8. Costs belong in the same conversation
Passing the permit review is not the finish line. Costs leak from many corners in a promotion zone project.
Think about a 100-pyeong farm warehouse or a small agricultural processing facility. Design fees, survey fees, development permit costs, farmland preservation charges, construction costs, electrical connection, water supply, and drainage work can move separately. Even a simple warehouse can quickly become a project measured in tens of millions of won. A processing facility can become more expensive because sanitation equipment and discharge systems enter the picture.
Farmland preservation charges should not be treated as a footnote. The calculation can differ depending on whether the land is inside an agricultural promotion area, and reductions depend on facility purpose. If you received a reduction and later use the land for another purpose, additional charges may appear. Small print can call a large bill.
So the first question should not be only whether you can build now. You also need to ask how the land will be used within five years. Future use is part of today’s budget.
9. Questions to ask before buying
Do not buy Agricultural Promotion Zone land by instinct. The breeze on the paddy ridge may be soft, but the contract is cold.
Ask these questions before signing.
- Is this land in an Agricultural Promotion Zone or an Agricultural Protection Zone.
- Does the planned facility fit Article 32 of the Farmland Act and Article 29 of the Enforcement Decree.
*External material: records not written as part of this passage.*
Calculated properties

Within PET-MAD-S 1.6+D3(BJ) (machine-learned potential), CdMg3S6Zn2 (space group P3m1) is found to have a polycrystalline shear modulus in the Voigt-Reuss-Hill approximation of 21.31 GPa, a Young's modulus E in the Hill approximation of 57.61 GPa, an elastic modulus C11 of 93.95 GPa, an elastic modulus C12 of 51.06 GPa, an elastic modulus C13 of 45.63 GPa and an elastic modulus C33 of 110.0 GPa.
AuI2Rb3 (space group Immm) was studied in PET-MAD-S 1.6 (machine-learned potential), where its polycrystalline shear modulus in the Voigt-Reuss-Hill approximation equals 5.72 GPa, its Young's modulus E in the Hill approximation equals 14.50 GPa, its Poisson's ratio from the Hill-averaged bulk and shear moduli equals 0.269, its v_L (polycrystal) equals 2.098 km s⁻¹, its v_t (polycrystal) equals 1.179 km s⁻¹ and its Debye temperature (elastic) equals 107.8 K.
InMgPdSn (space group P3m1) was studied in PET-MAD-S 1.6 (machine-learned potential), where its polycrystalline shear modulus in the Voigt-Reuss-Hill approximation equals 21.34 GPa, its Young's modulus E in the Hill approximation equals 57.20 GPa, its elastic modulus C11 equals 83.16 GPa, its elastic modulus C12 equals 44.26 GPa, its elastic modulus C13 equals 35.30 GPa and its elastic modulus C33 equals 154.5 GPa.
δ′-NbN (space group P63/mmc) (at 10 GPa) was studied in PET-OMAD-S (machine-learned potential), where its polycrystalline shear modulus in the Voigt-Reuss-Hill approximation equals 187.3 GPa, its Young's modulus E in the Hill approximation equals 474.6 GPa, its elastic modulus C11 equals 566.6 GPa, its elastic modulus C12 equals 234.3 GPa, its elastic modulus C13 equals 217.0 GPa and its elastic modulus C33 equals 581.1 GPa. Experiment gives NbN (hexagonal epsilon-NbN, P63/mmc) at ambient pressure a shear modulus of 200.5 GPa (ceramic, 300 K, ultrasonic interferometry). Experiment gives NbN (hexagonal) at ambient pressure a Young's modulus of 480 GPa.
Within MACE-MPA-0+D3(BJ) (machine-learned potential), BaSrTaNbO7 (space group P1) (remark: doubtful: it relaxed to a cell whose proportions differ from the given one's by over 8%) is found to have a polycrystalline shear modulus in the Voigt-Reuss-Hill approximation of 19.14 GPa, a Young's modulus E in the Hill approximation of 51.69 GPa, a Γ-point frequency of the computational cell's topmost phonon branch of 853.4 cm^-1, a Sr2TaNbO7–Ba2TaNbO7 mixing energy (Cm endmembers as reference) of 8.299 meV per atom, a Poisson's ratio from the Hill-averaged bulk and shear moduli of 0.350 and a v_L (polycrystal) of 4.183 km s⁻¹.
Within SevenNet-l3i5 (machine-learned potential), B4HfTa (space group Pmmm) is found to have a polycrystalline shear modulus in the Voigt-Reuss-Hill approximation of 153.0 GPa, a Young's modulus E in the Hill approximation of 387.0 GPa, a Poisson's ratio from the Hill-averaged bulk and shear moduli of 0.265, a v_L (polycrystal) of 6.418 km s⁻¹, a v_t (polycrystal) of 3.630 km s⁻¹ and a Debye temperature (elastic) of 565.5 K.
Within PBEsol, Sc6Ga2O (space group Fm-3m) is found to have a polycrystalline shear modulus in the Voigt-Reuss-Hill approximation of 48.48 GPa, a Young's modulus E in the Hill approximation of 122.7 GPa, an elastic modulus C11 of 138.7 GPa, an elastic modulus C12 of 61.35 GPa, an elastic modulus C44 of 56.41 GPa and a Poisson's ratio from the Hill-averaged bulk and shear moduli of 0.265.
Within MACE-MPA-0 (machine-learned potential), LaMgNiSi2 (space group I-4m2) is found to have a polycrystalline shear modulus in the Voigt-Reuss-Hill approximation of 61.03 GPa, a Young's modulus E in the Hill approximation of 151.1 GPa, an elastic modulus C11 of 166.9 GPa, an elastic modulus C12 of 57.74 GPa, an elastic modulus C13 of 64.03 GPa and an elastic modulus C33 of 160.8 GPa.
Within PET-OMAD-S (machine-learned potential), CaPdBi (space group F-43m) is found to have a polycrystalline shear modulus in the Voigt-Reuss-Hill approximation of 27.10 GPa, a Young's modulus E in the Hill approximation of 70.49 GPa, an elastic modulus C11 of 105.1 GPa, an elastic modulus C12 of 35.74 GPa, an elastic modulus C44 of 22.96 GPa and a Poisson's ratio from the Hill-averaged bulk and shear moduli of 0.300.
Within MACE-MPA-0 (machine-learned potential), MoPtTiV (space group F-43m) is found to have a polycrystalline shear modulus in the Voigt-Reuss-Hill approximation of 76.97 GPa, a Young's modulus E in the Hill approximation of 207.6 GPa, an elastic modulus C11 of 327.2 GPa, an elastic modulus C12 of 178.3 GPa, an elastic modulus C44 of 78.69 GPa and a Poisson's ratio from the Hill-averaged bulk and shear moduli of 0.348.
Within PBE0, Rb2K2BeAsP (space group R3m) is found to have a polycrystalline shear modulus in the Voigt-Reuss-Hill approximation of 6.21 GPa, a Young's modulus E in the Hill approximation of 16.59 GPa, a Γ-point frequency of the computational cell's topmost phonon branch of 834.9 cm^-1, a Rb2K2BeAs2–Rb2K2BeP2 mixing energy (R-3m endmembers as reference) of 0.439 meV per atom, a Poisson's ratio from the Hill-averaged bulk and shear moduli of 0.335 and a v_L (polycrystal) of 3.215 km s⁻¹.
Cd4Zn3S5Te2 (space group R3m) was studied in Stillinger-Weber (force field), where its polycrystalline shear modulus in the Voigt-Reuss-Hill approximation equals 32.79 GPa, its Young's modulus E in the Hill approximation equals 86.25 GPa, its elastic modulus C11 equals 136.1 GPa, its elastic modulus C12 equals 60.03 GPa, its elastic modulus C13 equals 49.21 GPa and its elastic modulus C33 equals 115.5 GPa.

- Does the project require farmland conversion permission, notification, or consultation.
- Can the project lead to a land category change, or must the land remain farmland.
- Is there any plan to use the land for another purpose within five years after completion.
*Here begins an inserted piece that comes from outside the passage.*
DFT results

[HSE06-D3(BJ)//r²SCAN+rVV10] amorphous TiO2 with 4.1 OH per nm², tricarbonyl(trimethylenemethane)ruthenium adsorbed, 1.46 nm² cell (remark: not checked against measurements; one patch of a glass that a learned potential made): molecular adsorption energy (negative if bound) = -1.03 eV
Crystal  Symmetry  Functional  Result
orthorhombic OsLiK2O6  Imm2  r2SCAN  crystal density 4.70 g/cc; energy relative to competing phases 86 meV atom⁻¹; energy of cohesion 4.28 eV/atom
RbTlO  C2/m  r²SCAN+rVV10  elastic shear modulus 14 GPa; tensile modulus 36 GPa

- If farmland preservation charges are reduced, is there a later recovery risk.
- Do the agriculture office, building office, and development permit office read the project the same way.
The last question matters more than people expect. The agricultural office may see a path, while the building office raises a wall. The building office may agree, while the development permit team stops the project over drainage or road access. Between “legally possible” and “actually buildable,” there is often mud.
10. Agricultural Promotion Zone land is slow land
Agricultural Promotion Zone land is not bad land. It is slow land. It does not fit a plan based on buying fast, building fast, and changing use fast for quick income.
For people who actually farm, there are paths. Farm warehouses, agricultural facilities, crop processing and handling facilities, smart farms, and rural income facilities may be reviewed when they remain tied to agriculture. The path is narrow, paperwork-heavy, and sensitive to sequence.
If land use change is part of the plan, caution matters even more. Using converted farmland for another purpose within five years may require approval. Land category change usually follows completion of an approved conversion project. The project should carry the same story from first consultation to final use.
In one line, an Agricultural Promotion Zone is not land where development is always impossible. It is land that starts creaking as soon as the agricultural backbone is removed. Order comes before ambition here.
References
- Korean Law Information Center, Farmland Act, Article 28, Designation of Agricultural Promotion Areas, effective January 24, 2025.
- Korean Law Information Center, Farmland Act, Article 32, Restrictions on Acts in Use Zones, effective January 24, 2025.
- Korean Law Information Center, Farmland Act, Article 34, Farmland Conversion Permission and Consultation, effective January 24, 2025.
- Korean Law Information Center, Farmland Act, Article 40, Approval of Change of Use, effective January 24, 2025.
- Korean Law Information Center, Farmland Act, Article 41, Restriction on Land Category Change of Farmland, effective January 24, 2025.
- Korean Law Information Center, Enforcement Decree of the Farmland Act, Article 29, Acts Allowed in Agricultural Promotion Zones, effective March 24, 2026.
- Korean Law Information Center, Enforcement Decree of the Farmland Act, Article 59, Approval of Change of Use, effective March 24, 2026.